A handful of GOP senators has also kept a close hold on how they would vote on a disapproval resolution. Whether to avoid outside pressures or as leverage in negotiations on other legislative priorities, nearly all Republicans are now expected to support repeal of the methane rule.
And then there’s ethanol.
Bloomberg reported last week that four Midwest Republicans, led by Sens. Chuck Grassley of Iowa and John Thune of South Dakota, were demanding a change in ethanol policy as the price for their votes for repeal of the methane rule.
The change, which is being advocated for by the Renewable Fuels Association, would lift seasonal restrictions on the amount of corn-based ethanol that can be blended with gasoline during the summer driving season.
In a nod to Sens. Grassley and Thune, Environmental Protection Agency head Scott Pruitt has signaled a willingness to have the agency consider a waiver of Clean Air Act restrictions against selling gasoline with a blend of more than 10 percent ethanol.
Senate Environment and Public Works Committee Chairman Sen. John Barrasso of Wyoming may also be willing to have the committee look at the ethanol “blend wall” to keep the methane vote on track.
Whether those offers are enough to end the hostage situation over the methane disapproval resolution remains to be seen.
The Senate doesn’t have the luxury of waiting to hold a vote, though. After Thursday the Congressional Review Act will still be available but its “fast track” provisions preventing minority filibusters will not.
Senate failure to repeal the rule using the 1996 Congressional Review Act would have consequences for America’s energy supplies.
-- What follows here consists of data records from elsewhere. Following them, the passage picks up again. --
Computed values

amorphous Ga-Zn oxide (Ga:Zn = 1:1), O atom (bonded to 2 Ga; 2.80 Å from the defect) at an O vacancy holding one H (charge -1; as H on metal; the missing O was bonded to 1 Ga and 3 Zn; nearest metals Ga at 1.5 Å, Zn at 1.7 Å, Zn at 1.8 Å, Zn at 2.0 Å and Ga at 3.3 Å)
functional: HSE06 on r²SCAN geometries
remark: such values missed their lab check; a learned potential made the glass; metals trap two of the electrons, and in HSE06 such forms are almost never as stable as charge +1; the sign means little, as η is near 1
oxygen-17 quadrupolar coupling C_Q: 4.39 MHz

monoclinic ZrO2 (P21/c), Rh on Zr's site, net spin 0 μB at charge -1 and 1 μB at charge -2
functional: HISS
remark: one charge is never the lowest (negative U); such values missed their lab check
Franck–Condon relaxation energy in charge state -1 after a vertical transition from charge state -2: 1.50 eV
S (q = -1, from the q = -2 geometry): 29
energy of the effective phonon mode at charge -1, 1D configuration coordinate for the -1/-2 transition: 47 meV
Franck–Condon relaxation energy in charge state -2 after a vertical transition from charge state -1: 1.40 eV
S (q = -2, from the q = -1 geometry): 31
energy of the effective phonon mode at charge -2, 1D configuration coordinate for the -1/-2 transition: 40 meV

amorphous InGaZnO4 with a low mass density of 5.24 g cm⁻³, In atom (bonded to 6 O; 3.40 Å from the defect) at an O vacancy holding two H (charge 0; as two H on metals; the missing O was bonded to 1 In, 1 Ga and 1 Zn; nearest metals Ga at 1.7 Å, Zn at 1.8 Å, In at 2.7 Å, Zn at 2.8 Å and In at 3.5 Å)
functional: LAK on r²SCAN geometries
remark: such values missed their lab check, which had only other elements; a learned potential made the glass
¹¹⁵In NMR quadrupolar coupling parameter C_Q: 198 MHz

amorphous SiO2 with 4.1 OH/nm², trimethylaluminium adsorbed on a full inhibitor layer of acetic acid (bound by AcOH + OH* → C2H3O2* + H2O; 3.4 per nm²), 1.45 nm² supercell
functional: r²SCAN+rVV10
remark: one patch of a glass that a learned potential made; the slab has a lower form
shortest Al–O distance between the molecule and an inhibitor (Al in the molecule, O in the inhibitor): 1.94 Å
z-position of the precursor Al relative to the top heavy atom of the undisturbed layer: 0.4 Å
net Bader charge on the adsorbed molecule: 0.02 e

amorphous-phase Si2N2O, reaction Si-O + HBr → Si-Br + H-O of one molecule with one Si-O bond, at one 1.63 Å bond selected for low transition-state and product energies, attacked Si coordinated by 3 O and 1 N, leaving O by 2 Si, Si–O–Si angle 120°
functional: rev-vdW-DF2 on r²SCAN+rVV10 geometries
remark: the same calculation in r2SCAN+rVV10 missed its lab check on reaction energies; a learned potential made the glass; the attacked bond doesn't fully break
E(product) − E(empty glass) − E(free molecule): -0.09 eV

Sn_2/W2N(001), tetragonal β-Mo2N prototype, unterminated, minimum-energy configuration found, non-reacted with the surface
functional: RPBE
remark: the same calculation in r2SCAN+rVV10 missed its lab check; the surface is metastable, as it has a lower form
binding energy per atom relative to isolated adatoms (positive = bound): -0.45 eV
detachment energy of one atom to an isolated adatom: -0.90 eV
per-atom atomization energy of the supported cluster, to free atoms and the bare surface: 3.47 eV

m-HfO2, Si_Hf–O_i center, charge -2, at a 3-fold site of O, C1 symmetry, local vibrational mode: the 3rd highest of 3
functional: r2SCAN meta-GGA
remark: may lie within the host's longitudinal optical band
normalized kinetic energy distribution (KED) weight in the mode for a neighboring O atom 1.67 Å away from the defect's Si: 0.29
normalized kinetic energy distribution (KED) weight in the mode for a neighboring O atom 1.65 Å away from the defect's Si: 0.25
proportion of the vibrational mode's kinetic energy localised on the silicon of the defect: 0.23
normalized kinetic energy distribution (KED) weight in the mode for a neighboring O atom 1.64 Å away from the defect's Si: 0.06
fraction of the mode's kinetic energy on one O atom 2.42 Å from the defect O atom: 0.03

transfer of CO from adsorbed Ru(CO) to the Ru(0001) surface, leaving a Ru adatom
functional: r²SCAN+rVV10//rev-vdW-DF2
remark: this method puts whole depositions too far uphill
energy of reaction with all species adsorbed separately: -0.21 eV

oxygen vacancy near the Si4O5N2/Si(001) interface, at a depth of 4.3 Å in amorphous Si4O5N2 from interface 1, 2-fold coordinated by Si
functional: HSE06 hybrid DFT
remark: one site in one model; one charge is only metastable; this method missed its lab check
Fermi energy relative to the Si VBM at which charge states +2 and +1 are equally stable: -0.11 eV
(+2/+1) charge transition level below the CBM of Si: 1.24 eV
thermodynamic transition level ε(+2/+1) relative to the valence band maximum of amorphous Si4O5N2: 2.25 eV
separation between the amorphous Si4O5N2 conduction-band edge and the +2/+1 trap level, EC − Et: 3.75 eV
Fermi energy relative to the Si VBM at which charge states +2 and 0 are equally stable: -1.16 eV
(+2/0) charge transition level below the CBM of Si: 2.29 eV

pristine copper (111) substrate, O atom (bonded to C and Hf; one of 2 alike) of intact adsorbed Hf(OMe)4, coverage = 1.14/nm2
functional: r²SCAN ΔSCF on r²SCAN+rVV10 geometries
remark: its lab check passed, but had no case like this; the hole is probably overscreened in this small cell; a charge-transfer final state, so the main line may lie higher
Fermi-referenced O 1s XPS binding energy calibrated to a single measured peak: 531.25 eV

HfO2:Ba (3.12 cat%) in the monoclinic P21/c phase with compensating V_O on 1.56% of sites, coherent with the (001) plane of the polar phase at +2% biaxial strain, in its own most stable orientation, one SQS supercell (Hf31BaO63)
functional: DFT (PBEsol)
remark: not checked against measurements
εr^S (static, mean): 18.5
strain-clamped static permittivity along the film normal, with both the long axis and the twofold axis in the plane of the film: 20.8
average high-frequency dielectric constant ε∞: 4.92
lowest principal static dielectric constant at constant strain: 15.7
intermediate principal static dielectric constant at constant strain: 18.9
highest principal component of the static clamped-strain permittivity: 20.8

gas-phase reaction CH3C(O)OH + SiCl(OSiH3)3 → HCl + Si(OSiH3)3(OC(O)(CH3)), second reactant: a molecular model of a chloride; surface modeled: silica
functional: ωB97M-V//ωB97X-D3(BJ)
remark: not checked against measurements
activation enthalpy at 298 K relative to the separated reactants on the singlet surface: 60.5 kJ/mol

Au (Fm-3m, cubic), unsupported nanowire of diameter 1.32 nm with its axis along [100], made, 32 atoms in one repeat length
functional: RPBE on rescaled r²SCAN geometries
remark: this method missed its lab check on elements' work functions
electron work function: 4.84 eV

gaseous FSO3H, name: fluorosulfonic acid
functional: binary-encounter-Bethe (BEB) theory on Hartree-Fock orbitals with an ωB97M-V threshold
remark: not checked against measurements
Maxwellian-averaged ionization rate coefficient at an electron temperature of 2 eV: 2.1e-17 m³/s
Maxwellian-averaged ionization rate coefficient at an electron temperature of 3 eV: 3.1e-16 m³/s
Maxwellian-averaged ionization rate coefficient at an electron temperature of 5 eV: 3.5e-15 m³/s
Maxwellian-averaged ionization rate coefficient at an electron temperature of 10 eV: 2.8e-14 m³/s

m-HfO2(010) between two W(110) contacts (5.6 extra O/nm²), O atom (bonded to 2 Hf at 2.02 to 2.05 Å and 1 W at 2.05 Å; 1.9 Å into the monoclinic HfO2(010) from the electrode's outer plane) in a stack
functional: PBEsol ΔSCF on r²SCAN geometries
remark: atoms' shifts narrowly missed their lab check; one small model of the interface; the shift's zero is unsure by a few tenths of an eV
O 1s CLS vs. mean BE in m-HfO2(010) at 3–5.5 Å from the metal: -0.17 eV
O 1s ΔBE (initial-state part, ref. mean BE in m-HfO2(010) at 3–5.5 Å from the metal): 0.30 eV
final-state (screening) contribution to the O 1s binding energy shift with respect to the average in monoclinic HfO2(010) at 3–5.5 Å from the metal: -0.47 eV

pristine TiN(100), reaction Hthd → thd* + H* (by O-H scission, with the H going to the surface's N; Hthd = 2,2,6,6-tetramethyl-3,5-heptanedione (enol)), 1.78 nm² supercell
functional: r²SCAN+rVV10
remark: a structure isn't fully relaxed
Bader partial charge on the reacting Ti atom in the transition-state structure: 1.95 e
Bader partial charge on the reacting N atom in the transition-state structure: -1.78 e
Bader partial charge on the reacting H atom in the transition-state structure: 0.58 e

The BLM rule, finalized in the waning days of President Barack Obama’s administration to minimize venting and flaring of natural gas on public land, is redundant of other federal and state rules and imposes additional expenses on producers that could force the closure of many marginal wells.
The Trump administration could act on its own to unravel the methane rule. However, that would require a lengthy notice and comment period and inevitable court challenges that could drag on for two years or more.
Not only is the administrative process slow and inefficient, but it is also fraught with pitfalls for the agency, which would have to build a case for why changes to the rule are justified that could stand up to court challenges. And it would have to do so against the record of public testimony, analysis, and research assembled by the previous administration.
Oil and gas producers will have to decide soon whether to spend the money to comply with the new rules – the most costly provisions of which go into effect in January. Prolonged administrative process and court fight would force many companies to comply with a mandate that will eventually be struck from the books.
Senate action is far more efficient, provides producers with a predictable regulatory system, and allows the agency to focus on other pressing issues.
Recalling the methane rule would be the 14th CRA disapproval resolution signed by President Trump. The House voted to repeal the regulation in February. Now it’s up to the Senate to go on the record in support of ensuring the nation has an affordable and abundant supply energy.